Test the console app

  1. In the code editor, right-click and select Save, and then select Quit.

  2. Build and run the app.

    dotnet run
    
  3. You should get output that resembles the following:

    Creating container [input].
    Creating container [output].
    Uploading file ~\cutifypets\InputFiles\3.mp4 to container [input]...
    Uploading file ~\cutifypets\InputFiles\2.mp4 to container [input]...
    Uploading file ~\cutifypets\InputFiles\4.mp4 to container [input]...
    Uploading file ~\cutifypets\InputFiles\1.mp4 to container [input]...
    Uploading file ~\cutifypets\InputFiles\5.mp4 to container [input]...
    Uploading file ~\cutifypets\InputFiles\6.mp4 to container [input]...
    Creating pool [WinFFmpegPool]...
    Creating job [WinFFmpegJob]...
    Adding 6 tasks to job [WinFFmpegJob]...
    Monitoring all tasks for 'Completed' state, timeout in 00:30:00...
    All tasks reached state Completed.
    Success! All tasks completed successfully. Output files uploaded to output container.
    Deleting container [input]...
    
    Delete job? [yes] no: y
    Delete pool? [yes] no: y
    
    Sample complete, hit ENTER to exit...
    
  4. However, the app will fail if the job from the previous run still exists, because the previous app didn't have the job clean up code.
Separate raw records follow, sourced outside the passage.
Computed values

optB88-vdW//rev-vdW-DF2 run on loss of one H atom from adsorbed CH₃CH(CH₃)CH₃ to the surface, forming CH₃CH(CH₂)CH₃* and H*, on Al-terminated Al₃Ti(110) (remark: the same calculation in rev-vdW-DF2 missed its lab check) finished: forward barrier E_a,fwd, referenced to the adsorbed reactant = 1.74 eV, E_a,app (from the gas-phase reactant) = 1.32 eV
r²SCAN+rVV10//rev-vdW-DF2 run on breakdown of CH₂CO already adsorbed on ruthenium (101̄1) into CH₂* and CO* (remark: the same calculation in rev-vdW-DF2 missed its lab check; the saddle is mainly another motion than the bond's breaking) finished: forward barrier E_a,fwd, referenced to the adsorbed reactant = 0.91 eV, E_a,app (from the gas-phase reactant) = -1.97 eV
optB88-vdW//rev-vdW-DF2 run on *COH → *CO + *H over Rh(111) (remark: the same calculation in rev-vdW-DF2 missed its lab check) finished: forward barrier E_a,fwd, referenced to the adsorbed reactant = 1.02 eV
rev-vdW-DF2 run on elementary step SiCl₂OCH(CH₃)₂* → SiClOCH(CH₃)₂* + Cl* over the silicon-terminated (021) facet of C49-phase TiSi₂ (axis convention a < c < b) (remark: this method missed its lab check; the barrier may be too low, as DFT didn't follow the whole path) finished: forward barrier E_a,fwd, referenced to the adsorbed reactant = 0.34 eV
r²SCAN+rVV10//rev-vdW-DF2 run on reaction Cu(hfac)2* → Cu(hfac)* + hfac* on Al-terminated θ-CuAl2(001) precovered with 1.1 hfac per nm², 1.83 nm² cell, hfac: hexafluoroacetylacetonate (remark: the same calculation in rev-vdW-DF2 missed its lab check on clean surfaces' barriers; the surface itself rearranges; the layer rearranges into a higher form than its reference, and a lower one may exist; only an estimate, as no saddle converged) finished: forward barrier E_a,fwd, referenced to the adsorbed reactant = 0.07 eV
optB88-vdW//rev-vdW-DF2 run on fluorine abstraction from adsorbed Al(N(CH₃)₂)2F by the aluminum-terminated (110) face of gamma-TiAl to leave Al(N(CH₃)₂)2 and F on the surface (remark: the same calculation in rev-vdW-DF2 missed its lab check) finished: forward barrier E_a,fwd, referenced to the adsorbed reactant = 0.65 eV, E_a,app (from the gas-phase reactant) = -2.29 eV
r²SCAN+rVV10//rev-vdW-DF2 run on *O₃ → *O₂ + *O over Cu(111) (remark: the same calculation in rev-vdW-DF2 missed its lab check; it probably has a faster way to split) finished: forward barrier E_a,fwd, referenced to the adsorbed reactant = 0.07 eV, E_a,app (from the gas-phase reactant) = -2.93 eV
rev-vdW-DF2 run on F atom transfer from adsorbed SiH₂F to the Si-terminated (112) surface of tetragonal MoSi₂, leaving SiH₂* (remark: this method missed its lab check) finished: forward barrier E_a,fwd, referenced to the adsorbed reactant = 0.68 eV
r²SCAN+rVV10//rev-vdW-DF2 run on the reaction N2* → 2 N* on Co/Si-terminated CoSi(100) precovered with 15.4 Si per nm², 1.17 nm² cell (remark: the same calculation in rev-vdW-DF2 missed its lab check on clean surfaces' barriers; the surface itself rearranges; the slab's lower magnetic state isn't used) finished: forward barrier E_a,fwd, referenced to the adsorbed reactant = 0.75 eV, E_a of the reverse step, with the products adsorbed apart as the reference = 3.86 eV, E_a,app (from the gas-phase reactant) = 0.61 eV
optB88-vdW//rev-vdW-DF2 run on breakdown of CH₂C(O)CHCCH already adsorbed on molybdenum (110) into CH₂C(O)CHC* and CH* (remark: the same calculation in rev-vdW-DF2 missed its lab check) finished: forward barrier E_a,fwd, referenced to the adsorbed reactant = 0.95 eV
RPBE//rev-vdW-DF2 run on breakdown of SiCl₃CH₃ already adsorbed on iridium (111) into CH₃* and SiCl₃* (remark: only an estimate, as no saddle converged; the reactant is unbound in this method, so this means little) finished: forward barrier E_a,fwd, referenced to the adsorbed reactant = 1.11 eV
RPBE//rev-vdW-DF2 run on CHCN* fragmentation step giving CH* + CN* on a TiN(100) slab with an N/Ti mixed termination finished: forward barrier E_a,fwd, referenced to the adsorbed reactant = 2.12 eV
optB88-vdW//rev-vdW-DF2 run on the reaction BO* → B* + O* on Al/Sc-terminated Al3Sc(111) (remark: the same calculation in rev-vdW-DF2 missed its lab check; the saddle has no imaginary mode on a rigid slab; the surface itself rearranges) finished: forward barrier E_a,fwd, referenced to the adsorbed reactant = 0.53 eV
rev-vdW-DF2 run on reaction MeCpH* → (MeCp)* + H* on Sc/Si-terminated ScSi(010) (axes c < a < b), MeCpH: 1-methylcyclopentadiene (remark: this method missed its lab check) finished: forward barrier E_a,fwd, referenced to the adsorbed reactant = 0.21 eV, E_a,app (from the gas-phase reactant) = -1.29 eV
rev-vdW-DF2 run on the reaction Nb(CH2)* → Nb* + CH2* on Si-terminated NbSi2(10-12) (remark: this method missed its lab check) finished: forward barrier E_a,fwd, referenced to the adsorbed reactant = 0.77 eV
r²SCAN+rVV10//rev-vdW-DF2 run on surface reaction MoO(NH₂)Cl₄(ads) → MoO(HCl)(NH)Cl₃(ads) on Mo/N-terminated β-Mo₂N(001) (remark: the same calculation in rev-vdW-DF2 missed its lab check; may include the slab's own magnetism) finished: forward barrier E_a,fwd, referenced to the adsorbed reactant = 2.04 eV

You can delete the job in the Azure portal, or in the Cloud Shell with:

    az batch job delete --job-id WinFFmpegJob \
    --account-name $BATCH_NAME \
    --account-key $BATCH_KEY \
    --account-endpoint $BATCH_URL
    
    Are you sure you want to perform this operation? (y/n):
    

    At the prompt, type y.

  5. The console app will run much faster this time as the nodes (three virtual machines running Windows 2012) will be idle and waiting for a job to run.